Relationship between the yield of 10 year Canadian government bonds and current REIT prices? Relationship between REITs and 10 year bond yields is inverse. As the 10 year bond yield goes up, REIT prices generally come down. He thinks the sector as a whole is pricing in 3% 10 year bond yield. The fact that we are at 2.4%-2.5% means that the sector has probably overcorrected.
Canadian Tech Stocks. As a whole, they have broken out of a 6 year pattern. Canadians who have been in smaller cap energy, mining, etc. stocks are now starting to look at technology companies. A lot of tech companies have been bought out over the last few years but a lot of them are free cash flow generators, which is a very positive kind of factor in that they are able to make money, reinvest money and ending up growing profits on a per share basis.
Markets. You wouldn’t know the spread in oil prices had narrowed from the Energy Stocks. The TSX is flat and yet companies are enjoying the robust oil prices. He does not expect a widening of the spread. There are changes in the delivery of crude oil that will keep the spread wide. There could be seasonal variations. Finally Canadian prices are playing catch-up – light and heavy crude. Keystone is not the only solution but in the east Irving is building bigger export terminals.
(Best and Worse Call)
Worst Call: Theme was 2005-6 small energy companies were overvalued. Raised money for private investment. He got it wrong. The Halloween massacre announced the taxing of income trusts. Private companies were decimated. Then there was the meltdown in ’08.
Best Call: About 2002 he made a call on income trusts. ’03 returns were 10% average when the market lost. ’04 was spectacular at 20%.
Markets. She is in a position where a lot of her holdings are hitting 52-week highs. She is fully invested. The one challenge is that some of the stocks are coming up to her valuation target and recycling into new names is a little bit challenging. In the general market she sees valuations more at a fair level. There are pockets where companies are overvalued and she is staying away from those. Those are more in the “yield type” side. Sees the most value in economically sensitive names.

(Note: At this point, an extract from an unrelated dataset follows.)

Crystal & Symmetry & Method & Result & measured \\
\hline
C5H5N3O & P-1 & rVV10 & volume 9 Å³ per atom & volume = 9.55 Å³/atom (10 K, diffraction) \\
KInS2 & C2 & SCAN & calculated smallest direct gap 2.797 eV & - \\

REITs. There has been a correction but doesn’t think we have hit the bottom yet. Next little leg down will present some really unique opportunities. Bernanke to announce strategies today which will affect US markets and will affect REITs in that it affects borrowing costs. REITs are quite well-positioned to handle any of the new financing environments, however we still have to wait for the rent growth to commit and expenses on the debt side will be going up. Focus on REITs that have great balance sheets and that have the ability to generate same-store sales growth or that their existing property continues to improve as opposed to growth through acquisition. He is heavy in the US which is a great way to gain exposure to an improving US economy. After that you want names that are linking to the direct economy and less on the corporate side, so you want shorter leases, exposure to the apartment sector and industrials which will benefit from US growth. These will be good trades in the future.
Relationship between the value of REITs and 10 year Government of Canada bonds? Basically, the financing that REITs have to pay on their debt is going to be a spread of the risk free rate. As the risk free rate moves, the debt costs go up because properties are often 50% leveraged and they have to find more money to be able to pay for it. This puts pressure on the REITs creating volatility but in the end, you are still looking at a hard asset class that produces cash flow. This will create opportunities to pick up quality yield.

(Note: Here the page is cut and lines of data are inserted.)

Simulation summary

PBE run on trigonal Pb₃SeTe₂ [P3̄m1], (112̄0) surface, 6.8 Å film finished: work function Φ = 4.40 eV
PW91 run on fluorite-type cobalt disilicide, (111) surface, 12.3 Å film finished: work function Φ = 5.05 eV; vs expt.: CoSi2 (Fm-3m): work function = 4.62 eV (polycrystal)
PBEsol run on monoclinic Li₄NiPdAs₄ [C2/m], (100) surface, 18.9 Å film finished: work function Φ = 3.37 eV
PBEsol run on TiTaC2 [P4/mmm], (110) surface, 8.8 Å film finished: work function Φ = 3.93 eV
PBE run on orthorhombic TaNbN₂ [Imm2], (010) surface, 8.6 Å film finished: work function Φ = 4.87 eV
RPBE run on hexagonal HfGa [P6̄m2], (112̄0) surface, 10.9 Å film finished: work function Φ = 3.12 eV
PBEsol run on titanium disilicide, film with its surfaces parallel to the (100) planes, about 7 Å thick, with Zr for the outermost Ti finished: work function Φ = 3.63 eV
PBEsol run on orthorhombic W₂CoNi [Pmmm], (110) surface, 8.6 Å film finished: work function Φ = 5.21 eV
HSE06 run on Bi₃SbTe₆, Sn-on-Bi substitution (Sn_{Bi}) (site 2 of 3) in a sheet, 1 in 6 (remark: doubtful) finished: work function Φ = 5.16 eV
PBE run on indium bismuthide, film with its surfaces parallel to the (100) planes, about 12 Å thick finished: work function Φ = 4.01 eV
PBEsol run on orthorhombic Co₂PdNi [Pmmm], (110) surface, 6.2 Å film finished: work function Φ = 5.12 eV
r²SCAN run on ZrCuSiP [P4/nmm], (100) surface, 5.3 Å film finished: work function Φ = 4.67 eV
PBEsol run on barium monosilicide, film with its surfaces parallel to the (100) planes, about 8 Å thick finished: work function Φ = 3.10 eV
PBEsol+D3(BJ) run on monoclinic Li₃Mg₂ [C2/m], (010) surface, 9.6 Å film finished: work function Φ = 3.36 eV
r²SCAN run on WMoGe₂, film with its surfaces parallel to the (101̄0) planes, about 8 Å thick finished: work function Φ = 4.46 eV
PBE run on BeGeAs2 [R3m], (11-20) surface, 5.8 Å film finished: work function Φ = 5.28 eV
rev-vdW-DF2 run on rhombohedral TiSn₂Se₆ [R3̄], two-dimensional structure, 2 layers finished: work function Φ = 6.09 eV
PBE run on hcp Hf [P63/mmc], (10-10) surface, 13.7 Å film finished: work function Φ = 3.92 eV; vs expt.: Hf (hcp, P63/mmc): work function = 3.9 eV (photoemission)
PBE run on tetragonal HfNi₂GaAs [I4mm], (100) surface, 7.6 Å film finished: work function Φ = 3.96 eV
PBEsol run on TiPt3, (111) film, about 9 Å thick finished: work function Φ = 5.35 eV
rev-vdW-DF2 run on PtTe [R-3m], sheet, 1 layer finished: work function Φ = 4.84 eV
r²SCAN+rVV10 run on MoReS4 [C2/m], sheet, 2 layers finished: work function Φ = 4.54 eV
PBE run on rhombohedral NiFe [R3̄m], (101̄0) surface, 5.1 Å film finished: work function Φ = 4.52 eV
optB88-vdW run on tetragonal SrCu₂Ge₂ [I4/mmm], (100) surface, 6.3 Å film finished: work function Φ = 4.04 eV
PBE run on tetragonal KFe₂As₂ [I4/mmm], (101) surface, 3.6 Å film finished: work function Φ = 4.25 eV
PBEsol run on La2HgPbSi2 [Imm2], (010) surface, 9.1 Å film finished: work function Φ = 3.23 eV
LDA run on monoclinic nickel phosphorus trisulfide [C2/m], two-dimensional structure, 1 layer (remark: not the ground state; doubtful) finished: work function Φ = 5.19 eV
PBE run on cubic strontium [Fm3̄m], (001) surface, 15.0 Å film finished: work function Φ = 2.48 eV; vs expt.: Sr (Fm-3m): work function = 2.74 eV (mean of literature values, surface cleanliness less certain)
PBE run on orthorhombic TaWMo₂ [Cmm2], (010) surface, 6.8 Å film finished: work function Φ = 4.68 eV
r²SCAN run on Y2AlSnGe2, (100) film, about 10 Å thick (on the ordered crystal's own axes) finished: work function Φ = 3.07 eV
PBEsol run on CaSi, (001) film, about 8 Å thick, with Y for the outermost Ca finished: work function Φ = 3.32 eV
r²SCAN+rVV10 run on orthorhombic TaW₂CN₂ [Amm2], (010) surface, 4.4 Å film finished: work function Φ = 4.69 eV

Where does it make more sense to hold a REIT in a relatively high marginal tax rate? Registered or non-registered account? Any tax questions should be worked out with your financial advisor. However, REITs have a large proportion of their income that is return of capital so it makes more sense to put these in your taxable account.
Markets. Investors should be looking at high quality, best-of-breed companies on a global basis. For the first time in 35 years, he has more of his clients equity monies outside of Canada them inside. Not giving up on Canada but is seeing better names and better opportunities elsewhere. Canada’s market is a very narrow market. 75% of the TSX is resources, materials and financials. He looks for companies with strong balance sheets, mid-to large capitalization, with dividends and dividends that grow. Invests on a 3 to 5 year time horizon.
Do you believe that bullion banks globally are operating in concert and controlling the gold market? Thinks there is a vocational intervention in the market. The idea that there has been a thorough, ongoing conspiracy lasting for 20-25 years, by people who were not that intelligent, seems a little far-fetched.